Green’s Dictionary of Slang

clambake n.

[plays on SE]

1. a party or get-together.

[[Aus]Mercury (Hobart, Tas.) 3 Jan. 3/5: A clam bake given at City Island by Congressman Odell].
[[UK]G.A. Sala in Living London (1883) Nov. 521: They impart the element of relaxation into every one of their social observances, from ‘clam-bakes’ to ‘church oyster stews’].
[[US] ‘Central Connecticut Word-List’ in DN III:i 5: clam-bake, n. A kind of picnic where the principal part of the meal consists of clams baked on the ground].
[US]‘O. Henry’ Roads of Destiny 306: I’m going to have the biggest clam-bake down on the beach.
[US]Ade Hand-made Fables 89: He looked like a Vessel Unloader who had put on a Mail Order Suit in order to attend a Clam Bake.
S. Lewis Dodsworth 137: It was pleasant, on a clam bake at Momauguin, to loll in the sand with the general, a college president, and two steel kings.
[UK]R. Hyde Nor the Years Condemn 285: Must ’a been a grand old clam-bake for the grand old Southern town.
[US]G.H. Bean Yankee Auctioneer 37: Most likely it is used at clam bakes or for holding home brew.
[US]J. Blake letter 6 Aug. in Joint (1972) 143: Are you going to that enormous Hefner clambake?
[US]‘Tom Pendleton’ Iron Orchard (1967) 286: God, what a clam-bake. I came for laughs, but it’s really kind of embarrassing.

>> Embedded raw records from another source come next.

Calculated properties

Formula	Case	Method	Remark	Result
OH adsorbed on hydroxylated rutile SnO2(110), with 4.7 terminal OH and 4.7 bridging OH per nm²	molecularly adsorbed at 0.78 per nm²	HSE06-D3//r²SCAN+rVV10	not checked against measurements; depends on the slab's thickness; at best metastable, as a reacted form is lower in r2SCAN+rVV10	adsorbate binding energy E$_b$ (more negative = stronger binding) -0.35 eV
surface reaction CH$_3$N(C)CH$_2$CNCH$_3$_ads → CH$_3$N(C)CH$_2$CNCH$_2$_ads + H_ads on single-crystal Ni(111)	-	harmonic transition-state theory on rev-vdW-DF2	this method missed its lab check on barriers	log₁₀ of the forward rate constant k$_f$ (s⁻¹) at 200 °C 2.1; log₁₀ of the forward rate constant k$_f$ (s⁻¹) at 300 °C 3.9; log₁₀ of the forward rate constant k$_f$ (s⁻¹) at 400 °C 5.3; lg(k$_{rev}$/s⁻¹) at 300 °C, site-normalised, unit coverages 6.9
amorphous TiO2 with 4.1 OH per nm²	MoO2Cl2 adsorbed on a full inhibitor layer of (dimethylamino)trimethylsilane (bound by SiMe3(NMe2) + H* → SiC3H9* + C2H7N; 3.4 per nm²), 1.46 nm² cell, gas at 10 Pa	transition-state theory on ωB97M-V//r²SCAN+rVV10	not checked against measurements; one patch of a glass that a learned potential made; with estimated vibrations	lg θ$_{eq}$ for molecular adsorption at 400 °C, with no reactions considered -9.7
CH$_2$CH* → CH$_2$* + CH* over the Si-terminated (011) facet of RhSi (MnP-type structure, b < a < c)	-	RPBE//rev-vdW-DF2	-	energy barrier for the surface reaction from the adsorbed initial state 1.91 eV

DFT results

| crystal | case | method | remark | log10(R_W(110)/R_SiOCH) for uptake at 150 °C | log10(R_W(110)/R_SiOCH) for uptake at 250 °C | log10(R_W(110)/R_SiOCH) for uptake at 350 °C |
|---|---|---|---|---|---|---|
| W(110) (bare) versus SiOCH, represented by methylated amorphous SiO2 with 2.8 Si–CH3 and 1.4 OH per nm² | initial uptake of tetrakis(dimethylamido)hafnium after the inhibitor bis(dimethylamino)dimethylsilane (100 Pa; a full layer wherever it stays), under 10 Pa of precursor | transition-state theory on optB88-vdW//r2SCAN+rVV10 (no better than guessing on published processes) | r2SCAN+rVV10 missed its lab check on sticking probabilities; first steps on ideal surfaces, not a film's selectivity; one patch of a glass that a learned potential made; the slab may have a lower form; this approach missed its lab check on selectivity; uptake on SiOCH is rough; uptake on W(110) may be too high | -15.7 | -12.9 | -11.1 |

Simulation summary

Compound	Space group	Case	Theory	Remark	Result
CsAgSe	P4/nmm	-	DFT (r2SCAN)	-	computed bandgap 1.18 eV
MgCdSc8Zr2	I4/mmm	+1.6% biaxial strain in the (110) plane, other dimensions held	PET-OMat-S (machine-learned potential)	without LO-TO splitting	highest optical phonon frequency at Γ 229 cm-1
PtNi5	Cmmm	on the lattice of CoNi5	EAM (force field)	without LO-TO splitting	highest optical phonon frequency at Γ 317 cm-1
Ga5PAs2Sb2	R3m, #160	-	PET-OMAD-S (machine-learned potential)	-	enthalpy of formation -0.21 eV/atom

2. (US black/jazz) a spontaneous musical session.

[US]Charleston (WV) Daily Mail 27 June 8/8: A ‘clam bake’ [...] is a musical free-for-all in which each man toots at will but tries to maintain some semblance of harmony.
[US]Cab Calloway New Hepsters Dict. in Calloway (1976) 253: clambake (n.): ad lib session, every man for himself, a jam session not in the groove.
B. Ulanov Hist. of Jazz in America 359: clambake: earlier used synonymously (and honorifically) with ‘jam session,’ later descriptive of an improvised or arranged session which doesn’t come off.
[US]S. Longstreet Real Jazz Old and New 149: A clambake is a jam session [W&F].

3. (US) an event, esp. one that fails to live up to the obvious efforts that have been put into its preparation.

[US]M. Fiaschetti You Gotta Be Rough 276: [of infiltrating the US Mafia] ‘Mike,’ I said to myself, ‘you’ll learn a few things before you’re through with this clambake, only here’s hoping it won’t be a lesson in ‘Safety First’ for your successor’ .
[US] in W.C. Fields By Himself (1974) 330: When this clam-bake folds up in the Fall, I’m going out to Leadville and open a honky-tonk.
[US]S.J. Perelman Westward Ha! 117: The sort of sickly good-fellowship that prevails at a department-store clambake.
[US](con. 1950) E. Frankel Band of Brothers 177: Last time around everybody was involved. Not this Korean clambake.
[US]Wentworth & Flexner DAS.

4. a brawl, a fight.

[US]R.L. Bellem ‘Murder’s Mouthpiece’ Hollywood Detective Aug. 🌐 I can handle my own clambakes, see?